CCST meets three times a year. These meetings inform state leaders about CCST's ongoing projects and initiatives and focus attention on other S&T related issues. Visitors and guests include heads of state agencies, Legislators, and leading experts from a variety of scientific and technological disciplines. Each meeting features speakers who are experts in their field.

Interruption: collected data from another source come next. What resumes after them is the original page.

the lead zinc selenide Pb5ZnSe6 (C2/m, no. 12) was studied in HSE06, where its average volume per atom equals 27.7 Å³ per atom.
Measurements on unstrained C6H6N4O2 (P-1) find a volume of 9.31 Å³/atom (153 K, diffraction). Within PET-OMAD-S+D3(BJ) (machine-learned potential), C6H6N4O2 (P-1, no. 2) (+3% biaxial strain parallel to (001)) is found to have an average volume per atom of 9.1 Å³ per atom.
Within r2SCAN, CsHTe (P21/m) (at 1 GPa) is found to have an average volume per atom of 33.0 Å³ per atom.
Within PBEsol, BaYBS4 (C2/m, no. 12) is found to have an average volume per atom of 22.2 Å³ per atom.
Within r2SCAN, the cadmium magnesium zinc sulfide CdMg2ZnS4 (P3m1, no. 156) (P3m1 configuration, 40% heteroatomic pairs) is found to have an average volume per atom of 22.5 Å³ per atom.
BaSrIn2 (R3m) was studied in PBEsol, where its average volume per atom equals 37.1 Å³ per atom.
MgY2Ag intermetallic (P4/mmm, no. 123) was studied in PET-OMat-S (machine-learned potential), where its average volume per atom equals 25.6 Å³ per atom.
HfPtAu7 (Imm2) was studied in PBEsol, where its average volume per atom equals 17.1 Å³ per atom.
Within PET-OMAD-S (machine-learned potential), Sn3SiC (Ima2, no. 46) is found to have an average volume per atom of 20.2 Å³ per atom.
the lanthanum indium telluride La3InTe6 (R3m, no. 160) was studied in rev-vdW-DF2, where its average volume per atom equals 37.1 Å³ per atom.
Hf5RhCo4 (P4/mmm) was studied in PBEsol, where its average volume per atom equals 15.3 Å³ per atom.
Fe3CoPdNi intermetallic (P4mm, no. 99) was studied in EAM (force field) (remark: doubtful: it relaxed to a cell whose proportions differ from the given one's by over 8%), where its average volume per atom equals 12.0 Å³ per atom.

Zr3B4N (R-3m) by PBEsol, Reuss's bound at 300 K → Reuss bulk modulus at 300 K by PBEsol 245.1 GPa
ZrTi(CN2)N2 (P3m1) by HSE06 → calculated least direct gap 3.02 eV
Zr2InC MAX phase, wavelength: 450, thickness: 10 by PBEsol, for the best-conducting or the mean polarisation → energy of the lowest plasmon for the best-conducting or the mean polarisation 15.28 eV
MnRhGe (Pnma) by r²SCAN → root-mean-square Fermi velocity 4.60 10⁵ m/s, excess of the majority spin's squared plasma frequency over the minority's 5.0 eV²
Ni2HfS2 (P-3m1) by r²SCAN → net magnetic moment 0.00 μB/atom
CaNi2Si (Cmcm) by r²SCAN → width of the hyperbolic range of photon energy 0.12 eV, chroma C* 5, lightness L* 78, redness a* -2, yellowness b* 5, least plasma energy over polarisations 1.57 eV
ScTcRuSb (P4/nmm), element: Sb by a learned potential, harmonic, on a structure that the potential relaxed and DFT didn't → lowest optical phonon at Γ (negative if imaginary) by a learned potential 103 cm⁻¹, highest phonon at Γ without the LO shift by a learned potential 285 cm⁻¹, lowest phonon among the waves that double the cell (negative if imaginary) by a learned potential 87 cm⁻¹, most imaginary phonon (negative, or 0 if there is none) by a learned potential 0 cm⁻¹, top of the phonon spectrum by a learned potential 293 cm⁻¹, mean phonon frequency by a learned potential 186 cm⁻¹
ScPtAs (F-43m) by HSE06 → calculated band gap 0.00 eV
CsWO3F (Cm) by PBE0 → net magnetic moment 0.00 μB/atom
NaTaW2S6 (P-62m), temperature: 300 by Boltzmann equation in PET-MAD, on a structure that the potential relaxed and DFT didn't → mean lattice thermal conductivity at 300 K by the Boltzmann equation in a learned potential 11.59 W/(m K), lattice thermal conductivity in its best direction at 300 K by the Boltzmann equation in a learned potential 16.90 W/(m K), lattice thermal conductivity in its worst direction at 300 K by the Boltzmann equation in a learned potential 0.97 W/(m K), ratio of the best direction's lattice thermal conductivity to the worst's at 300 K by the Boltzmann equation in a learned potential 17.43, mean lattice thermal conductivity with one isotope of each element at 300 K by the Boltzmann equation in a learned potential 11.89 W/(m K), mean width of the phonons, as a share of their frequency, at 300 K by the Boltzmann equation in a learned potential 0.7 %
BaICl (Pnma) by r²SCAN → electronic permittivity by r2SCAN 3.64
HfNi4P2 (P42/mnm), wavelength: 633, thickness: 10 by PBEsol, from the optical spectrum → plasma energy of the free electrons 3.36 eV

First-principles data

HSE12 predicts that Pd5Zn2Cu in I4/mmm, no. 139 (on the lattice of Pd5Au2Cu) has a calculated bandgap energy of 0.00 eV.

HSE06 gives Mg2CdZnTe4 in Pmm2, no. 25 (+2.25% shear strain between [010] and [100]) a calculated bandgap energy of 2.35 eV.

r2SCAN0+SOC gives In3AlSbP3 in Pmm2 a calculated bandgap energy of 2.07 eV.

PBEsol predicts that HfAuCu4 in F-43m, no. 216 (at 2 GPa) has a calculated bandgap energy of 0.00 eV.

mTASK gives Ca4AsSeSCl in I-4m2, no. 119 a calculated bandgap energy of 2.93 eV.

rVV10 predicts that CsVOBr3Cl in P1, no. 1 has a calculated bandgap energy of 0.87 eV.

HISS predicts that NbCuB in P-62m, no. 189 has a calculated bandgap energy of 0.00 eV.

TPSS predicts that Mg3BN3 in P4/mmm (+1.5% biaxial strain in the (001) plane) (remark: doubtful: the gap is so narrow that the bands may be crossed or inverted) has a calculated bandgap energy of 0.06 eV.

Within DFT-r2SCAN, Hf2CoNi (space group P4/mmm) is found to have an optical dielectric constant (real part, 633 nm) of 1.3 and an imaginary part of the relative permittivity at 633 nm of 15.

tetragonal Al2 Au2 Sr1 (space group P4/nmm, #129) was studied in DFT-r2SCAN, where its optical dielectric constant (real part, 633 nm) equals -11 and its imaginary part of the relative permittivity at 633 nm equals 15.

Within DFT-r2SCAN, tetragonal B1 Ce1 Pt3 (space group P4mm, #99) is found to have an optical dielectric constant (real part, 633 nm) of 2.5 and an imaginary part of the relative permittivity at 633 nm of 34.

Within r2SCAN+rVV10, SrSb5 (space group C2/m) is found to have an optical dielectric constant (real part, 633 nm) of -8.7 and an imaginary part of the relative permittivity at 633 nm of 24.

Within r2SCAN+rVV10, orthorhombic Ag1 Ba2 Sb3 (space group Fmmm, #69) is found to have an optical dielectric constant (real part, 633 nm) of 6.4 and an imaginary part of the relative permittivity at 633 nm of 13.

Within DFT-r2SCAN, tetragonal Ge2 Ir1 La1 Pd1 (space group P4/nmm, #129) is found to have an optical dielectric constant (real part, 633 nm) of -1.8 and an imaginary part of the relative permittivity at 633 nm of 15.

tetragonal Nb1 Sc4 Zn5 (space group P4/mmm, #123) was studied in DFT-r2SCAN, where its optical dielectric constant (real part, 633 nm) equals 1.1 and its imaginary part of the relative permittivity at 633 nm equals 19.

GaSn2Bi (space group P4/mmm) was studied in r2SCAN+rVV10, where its optical dielectric constant (real part, 633 nm) equals -30 and its imaginary part of the relative permittivity at 633 nm equals 24.

tetragonal Al2 Co1 (space group I4/mmm, #139) was studied in DFT-r2SCAN, where its optical dielectric constant (real part, 633 nm) equals 16 and its imaginary part of the relative permittivity at 633 nm equals 21.

orthorhombic As1 Ru1 Ta1 (space group Pnma, #62) was studied in DFT-r2SCAN, where its optical dielectric constant (real part, 633 nm) equals 8.8 and its imaginary part of the relative permittivity at 633 nm equals 28.

tetragonal Au1 Bi1 Ca2 (space group P4/mmm, #123) was studied in r2SCAN+rVV10, where its optical dielectric constant (real part, 633 nm) equals -1.4 and its imaginary part of the relative permittivity at 633 nm equals 11.

Within DFT-r2SCAN, YCu2S3 (space group C2/m) is found to have an optical dielectric constant (real part, 633 nm) of 5.7 and an imaginary part of the relative permittivity at 633 nm of 1.1.

Within DFT-r2SCAN, hexagonal Ga2 Ni3 Y1 (space group P-62m, #189) is found to have an optical dielectric constant (real part, 633 nm) of -2.5 and an imaginary part of the relative permittivity at 633 nm of 17.

tetragonal Al1 Ir2 W1 (space group P4/mmm, #123) was studied in DFT-r2SCAN, where its optical dielectric constant (real part, 633 nm) equals 16 and its imaginary part of the relative permittivity at 633 nm equals 22.

monoclinic Au2 Ba3 Sn2 (space group C2/m, #12) was studied in DFT-r2SCAN, where its optical dielectric constant (real part, 633 nm) equals 2.8 and its imaginary part of the relative permittivity at 633 nm equals 13.

tetragonal Fe2 Mn1 N1 Ni1 (space group P4/mmm, #123) was studied in DFT-r2SCAN, where its optical dielectric constant (real part, 633 nm) equals 6.0 and its imaginary part of the relative permittivity at 633 nm equals 15.

cubic Am1 Eu1 O6 Ti1 Zr1 (space group F-43m, #216) was studied in r2SCAN+U, where its optical dielectric constant (real part, 633 nm) equals 4.3 and its imaginary part of the relative permittivity at 633 nm equals 0.38.

Within r2SCAN+rVV10, orthorhombic Au1 Bi1 Pb2 S3 Te2 (space group Pmmn, #59) is found to have an optical dielectric constant (real part, 633 nm) of 15 and an imaginary part of the relative permittivity at 633 nm of 8.0.

Within DFT-r2SCAN, orthorhombic Al1 Cu1 S4 Ti1 (space group Imma, #74) is found to have an optical dielectric constant (real part, 633 nm) of 4.2 and an imaginary part of the relative permittivity at 633 nm of 8.9.

Within DFT-r2SCAN, monoclinic S3 Sc1 Zr1 (space group P2$_{1}$/m, #11) is found to have an optical dielectric constant (real part, 633 nm) of 4.8 and an imaginary part of the relative permittivity at 633 nm of 1.5.

hexagonal B2 In5 Pt6 (space group P-62m, #189) was studied in DFT-r2SCAN, where its optical dielectric constant (real part, 633 nm) equals 3.1 and its imaginary part of the relative permittivity at 633 nm equals 15.

Within DFT-r2SCAN, orthorhombic Mg1 Pt1 Zn1 (space group Amm2, #38) is found to have an optical dielectric constant (real part, 633 nm) of -10 and an imaginary part of the relative permittivity at 633 nm of 16.

orthorhombic Ag2 Ba1 Mg1 (space group Pmmn, #59) was studied in DFT-r2SCAN, where its optical dielectric constant (real part, 633 nm) equals -9.9 and its imaginary part of the relative permittivity at 633 nm equals 9.7.

Within r2SCAN+rVV10, rocksalt holmium polonide is found to have an optical dielectric constant (real part, 633 nm) of -1.7 and an imaginary part of the relative permittivity at 633 nm of 4.3.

The speaker at the June 2013 CCST Council meeting will be Tai Ming Cheung, director of the Institute on Global Conflict and Cooperation (IGCC) located at the University of
California, San Diego in La Jolla. He also leads the institute's Study of Technology and Innovation
(SITC) project. A key component of SITC is a U.S. Defense Department Minerva Initiative project on
"The Evolving Relationship Between Technology and National Security in China." This five-year
research and training program examines China's efforts to become a world-class science and
technology power.
His responsibilities include managing the institute's track two program, the Northeast Asia
Cooperation Dialogue, which brings together senior foreign ministry and defense officials as well as
academics from the United States, China, Japan, South Korea, North Korea, and Russia for informed
discussions on regional security issues.
Dr. Cheung is also an associate professor in residence at the School of International Relations and
Pacific Studies (IR/PS) at UC San Diego, where he teaches courses on Asian security and Chinese
security and technology.
Dr. Cheung is a long-time analyst of Chinese and East Asian defense and national security affairs,
especially defense economic, industrial and science and technological issues. His latest book,
Fortifying China: The Struggle to Build a Modern Defense Economy, was published by Cornell
University Press in 2009. The book examines the economic, commercial and technological foundations
of China's long-term defense modernization that examines the development of the defense industrial
complex, the role and prospects for civilian-military integration, and the military dimensions of
science and technology policies.
He was based in Northeast Asia (Hong Kong, China, and Japan) from the mid-1980s to 2002 covering
political, economic, and strategic developments in Greater China and East Asia as a journalist for
the Far Eastern Economic Review from 1988-1993 and subsequently as a political and business risk
consultant for a number of companies, including PricewaterhouseCooper.